Kevin, on the other hand, read a few chapters and put it down.  “How could you put it down!?  I wanted to read it in one sitting.”  I suspected he didn’t want to read it because it is just too sad.  Kevin explained that he didn’t want to read it because the dude is on another level of brilliant and he could not connect to those heights.

True, his intelligence was almost comical.  Laughably smart.  And as a neurosurgeon, his contributions to the world were quantifiable yet immeasurable.  Death does not discriminate.

I also happened to read this book when Olive was the EXACT SAME AGE as Dr. K’s own infant daughter.  Here is a message he wrote for his daughter before he passed away, before he had a chance to complete his memoir:

“When you come to one of the many moments in life where you must give an account of yourself, provide a ledger of what you have been, and done, and meant to the world, do not, I pray, discount that you filled a dying man’s days with a sated joy, a joy unknown to me in all my prior years, a joy that does not hunger for more and more but rests, satisfied.  In this time, right now, that is an enormous thing.”
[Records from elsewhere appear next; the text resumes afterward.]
Predictions of a model fitted to DFT for real and hypothetical materials (not first-principles results)

Pt(111)/ruthenium diboride-type OsB₂(210) by ML-r2SCAN+rVV10 (remark: this method failed a lab check) → work of separation W_sep 3.74 J/m^2
Pt(001)/Sr-terminated cubic perovskite-type SrMoO₃(001) by ML-r2SCAN+rVV10 (remark: this method failed a lab check) → work of separation W_sep 2.02 J/m^2
Sc(0001) on Ti-ended Ti2SC(0001) (211 MAX structure) by ML-r2SCAN+rVV10 (remark: this method failed a lab check) → work of separation W_sep 3.40 J/m^2
Ru(0001)/anti-rutile-type Ti₂N(110) by ML-r2SCAN+rVV10 (remark: this method failed a lab check) → work of separation W_sep 4.14 J/m^2
Ga(010)/fluorite-type NiSi₂(111) by ML-r2SCAN+rVV10 (remark: this method failed a lab check) → work of separation W_sep 1.94 J/m^2
Re(0001)/Nb-terminated aluminium diboride-type NbB₂(0001) by ML-r2SCAN+rVV10 (remark: this method failed a lab check) → work of separation W_sep 5.77 J/m^2
La(111)/wurtzite-type ZnO(112̄0) by ML-r2SCAN+rVV10 (remark: this method failed a lab check) → work of separation W_sep 2.41 J/m^2
Pt(001)/TiAl-terminated antiperovskite-type Ti₃AlC(001) by ML-r2SCAN+rVV10 (remark: this method failed a lab check) → work of separation W_sep 5.29 J/m^2
Os(0001)/scheelite-type CaMoO₄(112) by ML-r2SCAN+rVV10 (remark: this method failed a lab check) → work of separation W_sep 0.99 J/m^2
W(110)/wurtzite-type ZnO(101̄0) by ML-r2SCAN+rVV10 (remark: this method failed a lab check) → work of separation W_sep 2.40 J/m^2
Sr(001)/rock salt-type VN(001) by ML-r2SCAN+rVV10 (remark: this method failed a lab check) → work of separation W_sep 1.17 J/m^2
Cr(110)/wurtzite-type BeO(101̄0) by ML-r2SCAN+rVV10 (remark: this method failed a lab check) → work of separation W_sep 1.05 J/m^2
Au(001)/fluorite-type CaF₂(110) by ML-r2SCAN+rVV10 (remark: this method failed a lab check) → work of separation W_sep 0.49 J/m^2
V(110)/Nb-terminated aluminium diboride-type NbB₂(0001) by ML-r2SCAN+rVV10 (remark: this method failed a lab check) → work of separation W_sep 5.45 J/m^2
Pt(001)/TiAl-terminated antiperovskite-type Ti₃AlC(111) by ML-r2SCAN+rVV10 (remark: this method failed a lab check) → work of separation W_sep 6.24 J/m^2
Cu(111)/berlinite-type GaPO₄(011̄2) by ML-r2SCAN+rVV10 (remark: this method failed a lab check) → work of separation W_sep 0.87 J/m^2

If I may bite offa this brilliant man for a moment…

Olive, I hope we always remain as close as we are right now, as you peer into my eyes and beat my bosom as you nurse.  I know mothers and daughters are notorious for butting heads and not seeing eye to eye later, but please know that you were just a daydream of mine until God deposited you in my 39.999 year old womb.  Unlike Dr. K, I *had* known a joy like this in prior years, through your brothers, but I didn’t know that I would get to experience this again, for what must be the last time.  Please know that when your not-young mom swings you at the freezing playground, she still resists the urge to lift her mittened-hands to the heavens in gratitude and in awe of you.  (I also don’t lift my hands because I got to spot you on the baby swing.)

Olive you.  I hope I get to be around for a LONG time.  To see my Olive tree grow.

Thank you, Dr. PK, for sharing your story with us and reminding me again that every gummy, babbling, suddenly-not-sleeping-through-the-night, pudgy-cheeked, breast-pumping-at-work-during-appointed-time-slots, moment is a gift.